Skip to content

Vector Search

MiniSQL supports high-dimensional vector storage and approximate nearest-neighbour (ANN) search via the VECTOR(n) column type and the HNSW index.


The VECTOR type

CREATE TABLE documents (
    id        INT8       PRIMARY KEY AUTOINCREMENT,
    body      TEXT       NOT NULL,
    embedding VECTOR(3)  NOT NULL
);
  • n is the vector dimension — fixed at column creation time.
  • All inserted vectors must have exactly n components.
  • Components are float32 (IEEE 754 single-precision).
  • Data is stored on overflow pages; the inline cell holds only the dimension and first overflow page pointer.

Inserting vectors

As a bracket-delimited string:

INSERT INTO documents (body, embedding)
VALUES ('hello world', '[0.1, 0.2, 0.3]');

In Go — string or []float32:

// String literal
_, err = db.Exec(
    `INSERT INTO documents (body, embedding) VALUES (?, ?)`,
    "hello world", "[0.1, 0.2, 0.3]",
)

// []float32 bind parameter
vec := []float32{0.1, 0.2, 0.3}
_, err = db.Exec(
    `INSERT INTO documents (body, embedding) VALUES (?, ?)`,
    "hello world", vec,
)

Distance functions

VEC_L2(a, b) — Euclidean (L2) distance

Returns the L2 distance between two vectors. Smaller = more similar.
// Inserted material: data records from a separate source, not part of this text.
Task: estimate the a learned potential, on slabs that it relaxed and DFT didn't result for Si3N4 (space group C2/m).
Answer: mean surface energy of the equilibrium shape, from slabs that a learned potential relaxed and DFT didn't 2.04 J/m², share of the equilibrium shape on its main form of face, from slabs that a learned potential relaxed and DFT didn't 41 %, flatness of the equilibrium shape, from slabs that a learned potential relaxed and DFT didn't 1.74, elongation of the equilibrium shape, from slabs that a learned potential relaxed and DFT didn't 1.02 and sphericity of the equilibrium shape, from slabs that a learned potential relaxed and DFT didn't 0.87

Q: What does a learned potential, on slabs that it relaxed and DFT didn't give for PrC12Br2 (space group Immm)?
A: The mean surface energy of the equilibrium shape, from slabs that a learned potential relaxed and DFT didn't is 0.33 J/m², the share of the equilibrium shape on its main form of face, from slabs that a learned potential relaxed and DFT didn't is 85 %, the flatness of the equilibrium shape, from slabs that a learned potential relaxed and DFT didn't is 17.16, the elongation of the equilibrium shape, from slabs that a learned potential relaxed and DFT didn't is 1.01 and the sphericity of the equilibrium shape, from slabs that a learned potential relaxed and DFT didn't is 0.33.

Q: What does a learned potential, on slabs that it relaxed and DFT didn't give for ordered Cd0.25Zn0.75Se (space group P-43m)?
A: The mean surface energy of the equilibrium shape, from slabs that a learned potential relaxed and DFT didn't is 0.54 J/m², the share of the equilibrium shape on its main form of face, from slabs that a learned potential relaxed and DFT didn't is 96 %, the flatness of the equilibrium shape, from slabs that a learned potential relaxed and DFT didn't is 1, the elongation of the equilibrium shape, from slabs that a learned potential relaxed and DFT didn't is 1 and the sphericity of the equilibrium shape, from slabs that a learned potential relaxed and DFT didn't is 0.92.

Q: What does a learned potential, on slabs that it relaxed and DFT didn't give for Bi3SnTi6Cs (space group C2/m)?
A: The mean surface energy of the equilibrium shape, from slabs that a learned potential relaxed and DFT didn't is 0.34 J/m², the share of the equilibrium shape on its main form of face, from slabs that a learned potential relaxed and DFT didn't is 78 %, the flatness of the equilibrium shape, from slabs that a learned potential relaxed and DFT didn't is 6.39, the elongation of the equilibrium shape, from slabs that a learned potential relaxed and DFT didn't is 1.02 and the sphericity of the equilibrium shape, from slabs that a learned potential relaxed and DFT didn't is 0.54.

Task: estimate the a learned potential, on slabs that it relaxed and DFT didn't result for Ru2Sr7O12 (space group Pbam) (face: (2 0 3)).
Answer: mean surface energy of the equilibrium shape, from slabs that a learned potential relaxed and DFT didn't 1.02 J/m², share of the equilibrium shape on its main form of face, from slabs that a learned potential relaxed and DFT didn't 48 %, flatness of the equilibrium shape, from slabs that a learned potential relaxed and DFT didn't 1.11, elongation of the equilibrium shape, from slabs that a learned potential relaxed and DFT didn't 1.12, sphericity of the equilibrium shape, from slabs that a learned potential relaxed and DFT didn't 0.90 and share of the equilibrium shape on {203}, from slabs that a learned potential relaxed and DFT didn't 48 %

Task: estimate the a learned potential, on slabs that it relaxed and DFT didn't result for B2O3 (space group R-3c).
Answer: mean surface energy of the equilibrium shape, from slabs that a learned potential relaxed and DFT didn't 0.25 J/m², share of the equilibrium shape on its main form of face, from slabs that a learned potential relaxed and DFT didn't 64 %, flatness of the equilibrium shape, from slabs that a learned potential relaxed and DFT didn't 3.58, elongation of the equilibrium shape, from slabs that a learned potential relaxed and DFT didn't 1 and sphericity of the equilibrium shape, from slabs that a learned potential relaxed and DFT didn't 0.69

Q: What does a learned potential, on slabs that it relaxed and DFT didn't give for Al3NaAs2Te2 (space group P-4m2) (face: (1 1 4))?
A: The mean surface energy of the equilibrium shape, from slabs that a learned potential relaxed and DFT didn't is 0.45 J/m², the share of the equilibrium shape on its main form of face, from slabs that a learned potential relaxed and DFT didn't is 55 %, the flatness of the equilibrium shape, from slabs that a learned potential relaxed and DFT didn't is 2.79, the elongation of the equilibrium shape, from slabs that a learned potential relaxed and DFT didn't is 1, the sphericity of the equilibrium shape, from slabs that a learned potential relaxed and DFT didn't is 0.77 and the share of the equilibrium shape on {114}, from slabs that a learned potential relaxed and DFT didn't is 13 %.

Q: What does a learned potential, on slabs that it relaxed and DFT didn't give for Ga5Bi3O12 (space group Ia-3d)?
A: The mean surface energy of the equilibrium shape, from slabs that a learned potential relaxed and DFT didn't is 1.23 J/m², the share of the equilibrium shape on its main form of face, from slabs that a learned potential relaxed and DFT didn't is 47 %, the flatness of the equilibrium shape, from slabs that a learned potential relaxed and DFT didn't is 1, the elongation of the equilibrium shape, from slabs that a learned potential relaxed and DFT didn't is 1 and the sphericity of the equilibrium shape, from slabs that a learned potential relaxed and DFT didn't is 0.96.

Task: estimate the a learned potential, on slabs that it relaxed and DFT didn't result for LaPt6 (space group R-3m) (face: (0 0 1)).
Answer: mean surface energy of the equilibrium shape, from slabs that a learned potential relaxed and DFT didn't 1.99 J/m², share of the equilibrium shape on its main form of face, from slabs that a learned potential relaxed and DFT didn't 21 %, flatness of the equilibrium shape, from slabs that a learned potential relaxed and DFT didn't 1.07, elongation of the equilibrium shape, from slabs that a learned potential relaxed and DFT didn't 1, sphericity of the equilibrium shape, from slabs that a learned potential relaxed and DFT didn't 0.96 and share of the equilibrium shape on {001}, from slabs that a learned potential relaxed and DFT didn't 21 %

Task: estimate the a learned potential, on slabs that it relaxed and DFT didn't result for Ru6Li7O18 (space group C2/m).
Answer: mean surface energy of the equilibrium shape, from slabs that a learned potential relaxed and DFT didn't 0.76 J/m², share of the equilibrium shape on its main form of face, from slabs that a learned potential relaxed and DFT didn't 30 %, flatness of the equilibrium shape, from slabs that a learned potential relaxed and DFT didn't 1.66, elongation of the equilibrium shape, from slabs that a learned potential relaxed and DFT didn't 1.22 and sphericity of the equilibrium shape, from slabs that a learned potential relaxed and DFT didn't 0.88

Q: What does a learned potential, on slabs that it relaxed and DFT didn't give for Cu3CoHf3Si2 (space group P-62m) (face: (0 0 1))?
A: The mean surface energy of the equilibrium shape, from slabs that a learned potential relaxed and DFT didn't is 2.25 J/m², the share of the equilibrium shape on its main form of face, from slabs that a learned potential relaxed and DFT didn't is 49 %, the flatness of the equilibrium shape, from slabs that a learned potential relaxed and DFT didn't is 1, the elongation of the equilibrium shape, from slabs that a learned potential relaxed and DFT didn't is 1.06, the sphericity of the equilibrium shape, from slabs that a learned potential relaxed and DFT didn't is 0.96 and the share of the equilibrium shape on {001}, from slabs that a learned potential relaxed and DFT didn't is 2 %.

Q: What does a learned potential, on slabs that it relaxed and DFT didn't give for BaPtO3 (space group Pbca)?
A: The mean surface energy of the equilibrium shape, from slabs that a learned potential relaxed and DFT didn't is 0.89 J/m², the share of the equilibrium shape on its main form of face, from slabs that a learned potential relaxed and DFT didn't is 48 %, the flatness of the equilibrium shape, from slabs that a learned potential relaxed and DFT didn't is 1.05, the elongation of the equilibrium shape, from slabs that a learned potential relaxed and DFT didn't is 2.94 and the sphericity of the equilibrium shape, from slabs that a learned potential relaxed and DFT didn't is 0.81.

Task: estimate the a learned potential, on slabs that it relaxed and DFT didn't result for Pt2Zr2Sc (space group I4/mmm).
Answer: mean surface energy of the equilibrium shape, from slabs that a learned potential relaxed and DFT didn't 1.87 J/m², share of the equilibrium shape on its main form of face, from slabs that a learned potential relaxed and DFT didn't 56 %, flatness of the equilibrium shape, from slabs that a learned potential relaxed and DFT didn't 1.08, elongation of the equilibrium shape, from slabs that a learned potential relaxed and DFT didn't 1 and sphericity of the equilibrium shape, from slabs that a learned potential relaxed and DFT didn't 0.94

Task: estimate the a learned potential, on slabs that it relaxed and DFT didn't result for K3PO4 (space group P213).
Answer: mean surface energy of the equilibrium shape, from slabs that a learned potential relaxed and DFT didn't 0.46 J/m², share of the equilibrium shape on its main form of face, from slabs that a learned potential relaxed and DFT didn't 72 %, flatness of the equilibrium shape, from slabs that a learned potential relaxed and DFT didn't 1, elongation of the equilibrium shape, from slabs that a learned potential relaxed and DFT didn't 1 and sphericity of the equilibrium shape, from slabs that a learned potential relaxed and DFT didn't 0.95

Task: estimate the a learned potential, on slabs that it relaxed and DFT didn't result for Al2BiPbO5F (space group P4/m).
Answer: mean surface energy of the equilibrium shape, from slabs that a learned potential relaxed and DFT didn't 0.53 J/m², share of the equilibrium shape on its main form of face, from slabs that a learned potential relaxed and DFT didn't 79 %, flatness of the equilibrium shape, from slabs that a learned potential relaxed and DFT didn't 1, elongation of the equilibrium shape, from slabs that a learned potential relaxed and DFT didn't 2.26 and sphericity of the equilibrium shape, from slabs that a learned potential relaxed and DFT didn't 0.79

Q: What does a learned potential, on slabs that it relaxed and DFT didn't give for Sn2ZrSe4 (space group Pnma)?
A: The mean surface energy of the equilibrium shape, from slabs that a learned potential relaxed and DFT didn't is 0.42 J/m², the share of the equilibrium shape on its main form of face, from slabs that a learned potential relaxed and DFT didn't is 41 %, the flatness of the equilibrium shape, from slabs that a learned potential relaxed and DFT didn't is 1.05, the elongation of the equilibrium shape, from slabs that a learned potential relaxed and DFT didn't is 1.62 and the sphericity of the equilibrium shape, from slabs that a learned potential relaxed and DFT didn't is 0.88.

SELECT id, body, VEC_L2(embedding, '[0.1, 0.2, 0.3]') AS dist
FROM documents
ORDER BY dist
LIMIT 5;

VEC_COSINE(a, b) — Cosine distance

Returns the cosine distance (1 − cosine similarity). Smaller = more similar. Best for comparing direction, independent of magnitude.

SELECT id, body, VEC_COSINE(embedding, '[0.1, 0.2, 0.3]') AS dist
FROM documents
ORDER BY dist
LIMIT 5;

Both functions accept vectors as column references, string literals '[…]', or []float32 bind parameters.


Without an index, every distance query scans all rows. For large tables, create an HNSW (Hierarchical Navigable Small World) index:

CREATE HNSW INDEX idx_docs_embedding ON documents (embedding)
    WITH (m = 16, ef_construction = 200);

The query planner automatically uses the HNSW index for ORDER BY VEC_L2(col, ?) LIMIT n and ORDER BY VEC_COSINE(col, ?) LIMIT n patterns:

-- Uses HNSW ANN search
SELECT id, body, VEC_L2(embedding, '[0.1, 0.2, 0.3]') AS dist
FROM documents
ORDER BY dist
LIMIT 10;

Verify with EXPLAIN:

EXPLAIN
SELECT id, VEC_L2(embedding, '[0.1, 0.2, 0.3]') AS dist
FROM documents
ORDER BY dist LIMIT 10;
-- op: HNSWSearch  index: idx_docs_embedding

See HNSW Index for parameter reference and full details.


Full example

package main

import (
    "database/sql"
    "fmt"
    _ "github.com/RichardKnop/minisql"
)

func main() {
    db, _ := sql.Open("minisql", "/tmp/vectors.db")
    defer db.Close()
    db.SetMaxOpenConns(1)

    db.Exec(`CREATE TABLE IF NOT EXISTS documents (
        id        INT8      PRIMARY KEY AUTOINCREMENT,
        body      TEXT      NOT NULL,
        embedding VECTOR(3) NOT NULL
    )`)

    db.Exec(`CREATE HNSW INDEX IF NOT EXISTS idx_embedding
        ON documents (embedding)
        WITH (m = 16, ef_construction = 200)`)

    vecs := []struct {
        body string
        vec  []float32
    }{
        {"hello world",     {0.1, 0.2, 0.3}},
        {"foo bar",         {0.4, 0.5, 0.6}},
        {"database engine", {0.7, 0.8, 0.9}},
    }
    for _, v := range vecs {
        db.Exec(`INSERT INTO documents (body, embedding) VALUES (?, ?)`, v.body, v.vec)
    }

    query := []float32{0.15, 0.25, 0.35}
    rows, _ := db.Query(
        `SELECT id, body, VEC_L2(embedding, ?) AS dist
         FROM documents
         ORDER BY dist
         LIMIT 3`,
        query,
    )
    defer rows.Close()
    for rows.Next() {
        var id int64
        var body string
        var dist float64
        rows.Scan(&id, &body, &dist)
        fmt.Printf("id=%d body=%q dist=%.4f\n", id, body, dist)
    }
}

Notes

  • VECTOR(n) columns cannot be primary keys.
  • Dimension count is validated on every insert — mismatched dimensions return an error.
  • VEC_L2 and VEC_COSINE return NULL if either argument is NULL.
  • The HNSW index is approximate — for exact results (all rows), use the distance functions without an index (smaller tables) or increase ef_construction.